The Problem
I have a table that's about 2 million rows (at 115 MB) and it's about to be much larger. When running some utility scripts on the table I noticed one of my queries was taking a long time (15+ seconds) when a query that was nearly identical took less than a half second right before. Here are the queries:
Query 1:
SELECT `id` FROM `my_table` WHERE `my_column`='test' ORDER BY `id` LIMIT 28000, 1000
Execution time: 0.204 seconds
Query 2:
SELECT `id` FROM `my_table` WHERE `my_column`='test' ORDER BY `id` LIMIT 29000, 1000
Execution time: 10.203 seconds
Indexing and table info
id is a primary key and my_column is also indexed (although at the moment its cardinality is only 1)
• id is an int
• my_column is a varchar(50)
Queries explained
Query 1: type: index, possible_keys: my_column, key: PRIMARY, key_len: 4, rows: 29,000, Extra: Using where
Query 2: type: range, possible_keys: my_column, key: my_column, key_len: 53, rows: 2,139,123 Extra: Using where; Using filesort
As you can see the 2nd query is using the my_column key and filesort and taking forever, but all I did was increment the limit offset by 1,000.

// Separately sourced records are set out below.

CdPb (P-6m2), (11-20) surface, 5.1 Å film; DFT-PBE (remark: doubtful); electronic DOS in a window of about ±0.2 eV centered on the Fermi energy: 0.515 states/eV per atom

Calculated properties

* YZnInTe3 (space group #63): r2SCAN+rVV10 (remark: the crystal is unstable) energy required to release Te as the elemental solid 0.44 eV per Te atom
* K2AgCuF6 (space group #14): r2SCAN meta-GGA heat of formation -2.2 eV/atom
* ZrBeC (space group #194): DFT (PBE) crystal density 5.98 g/cm^3, energy relative to the most stable decomposition products 29 meV atom⁻¹, cohesive energy per atom 6.51 eV/atom, N(EF) 0.11 per eV per atom
* BaSr5O6 (space group Cmmm): r2SCAN meta-GGA heat of formation -2.9 eV/atom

Computed values

At the vdW-DF3-opt2 level, a (110)-oriented Sr4Mg3Ag surface (P4/mmm) (14.3 Å film) (remark: doubtful: it includes the strain energy of another functional's geometry) shows a surface energy per unit area of 0.58 J m-2. At the MACE-MPA-0 (machine-learned potential) level, Zr3Rh2PdAl3 (P-62m) shows an atomic volume of 17.4 A^3/atom. According to HISS, HfSnPtSe6 (R3) has a computed bandgap energy of 1.62 eV. At the PET-MAD-S 1.6 (machine-learned potential) level, Cd3ZnHgSeTe4 (Pm) shows a bulk elastic modulus of 41 GPa.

## α-cristobalite SiO$_{2}$(101) surface with 4.9 single silanol groups per nm², C atom (in C2H7HfO2S; bonded to 3 H and O; one of 2 alike) of the adsorbed product of the step O-Hf(OMe)3* + H2S → O-Hf(OMe)2(SH)* + MeOH (earlier: Hf(OMe)4 monomer binds at O-H and loses OMe as MeOH), adsorbed at a surface density of 0.61 × 10¹⁴ per cm²
HSE06 ΔSCF on r²SCAN+rVV10 geometries results
remark: its lab check passed, but had no case like this; the product may have lower forms
C 1s core-level binding energy (CLBE, from the surface's pre-adsorption vacuum level, aligned to one measured peak): 291.87 eV

## Ru(0001) slab with an ordered (2×2) overlayer of O adatoms in threefold hcp positions (¼ monolayer), C atom (bonded to 2 F and C, and to O of the surface) of intact adsorbed hexafluorobutadiene, adsorbed at a surface density of 0.99 × 10¹⁴ per cm²
RPBE ΔSCF on r²SCAN+rVV10 geometries results
remark: its lab check passed, but had no case like this; at best metastable, as a reacted form is lower; a bond of the surface opens
BE(C 1s) relative to the Fermi edge with single-line experimental calibration: 289.74 eV

## bare Mo(110), C atom (bonded to 3 H and C; one of 2 alike) of intact adsorbed AlMe2(OiPr), coverage 0.89 per nm²
PBEsol ΔSCF on r²SCAN+rVV10 geometries results
remark: its lab check passed, but had no case like this; at best metastable, as a reacted form is lower
BE(C 1s) relative to the Fermi edge with single-line experimental calibration: 284.86 eV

Computed values

Calculations on Ca4H7F in P-43m with HSE06 yield an onset of strong absorption (10 per μm) of 5.098 eV, a reflectance at 589 nm of 8.994 %, a refractive index at 589 nm of 1.857, an extinction coefficient at 589 nm of 0.001, a refractive index at 193 nm of 1.713 and an extinction coefficient at 193 nm of 1.067.
Calculations on the (10-11) surface of MgBe2N2 (magnesium beryllium nitride) in #164 (thickness t = 9.1 Å) with TASK (remark: doubtful) yield a calculated band gap of 3.66 eV.
With r²SCAN+D3(BJ), we obtain for a two-dimensional crystal of Sb2SeTe2 in #10 (2 layers thick) a calculated smallest direct gap of 0.572 eV. As measured, bulk Sb2SeTe2 (alloy, R-3m) has a band gap of 0.42 eV (98 K, FTIR).
With HSE06, we obtain for a slab cut parallel to the (110) plane of intermetallic PtAg (approximately 8 Å thick, {100} in cubic notation, with copper replacing the outermost silver) a density of states within about 0.2 eV of the Fermi level of 0.325 states/eV per atom.
With r²SCAN, we obtain for Sb substituting for Ge in Hf4GeC2Bi in P-6m2 (1 in 4) a substitution energy of 0.21 eV.
Calculations on the point defect Ta_Ti in WTiC2 (tungsten titanium carbide) in #25 (1/8 substitution) with r²SCAN yield a lattice constant a of 2.789 Å, a lattice constant b of 2.957 Å, a lattice constant c of 5.170 Å, a mean distance from the doped site to its 6 nearest neighbours of 2.238 Å and a change in volume per atom of 0.473 %.
Calculations on the neutral point defect N_S in Sc4SnN2S in #187 (32 atoms per supercell, pure elements as reference) with LDA (remark: doubtful: it includes the strain energy of another functional's geometry) yield a formation energy of 1.72 eV.
With GGA-PBEsol, we obtain for the neutral point defect Vac_Ti in Cu4TiTe4 (copper titanium telluride) in #121 (36 atoms per supercell, pure elements as reference) (remark: doubtful) a formation energy of 2.89 eV.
DFT results

At the GLLB-SC level, tetragonal ZrO$_{2}$ shows an electron effective mass of 1.04 m_e.
According to DFT-PBEsol, BaCuSF (space group P4/nmm) (cell parameters taken from BaCuSeF) has an electron effective mass of 0.47 m_e.
At the LAK level, Sb$_{2}$AlFeO$_{6}$ (space group Pmm2) (remark: not the ground state; doubtful) shows an electron effective mass of 2.48 m_e.
At the DFT-PBEsol level, GeSi$_{2}$O$_{6}$ (space group C2) shows an electron effective mass of 0.52 m_e.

How I temporarily fixed the problem
1) If I remove the WHERE my_column = 'test' condition the mysql optimizer correctly uses the primary key to sort, but I can't remove this condition because soon enough there will be other values in my_column which I'm going need to filter out for this query.
2) If I use FORCE INDEX (PRIMARY) the mysql optimizer will also use the proper index, but this seems to be sort of a hack.
My question
Why exactly is mysql choosing to use the my_column index instead of the primary key? And is there a better way to handle this either in the table definition, indexes, or my query structure?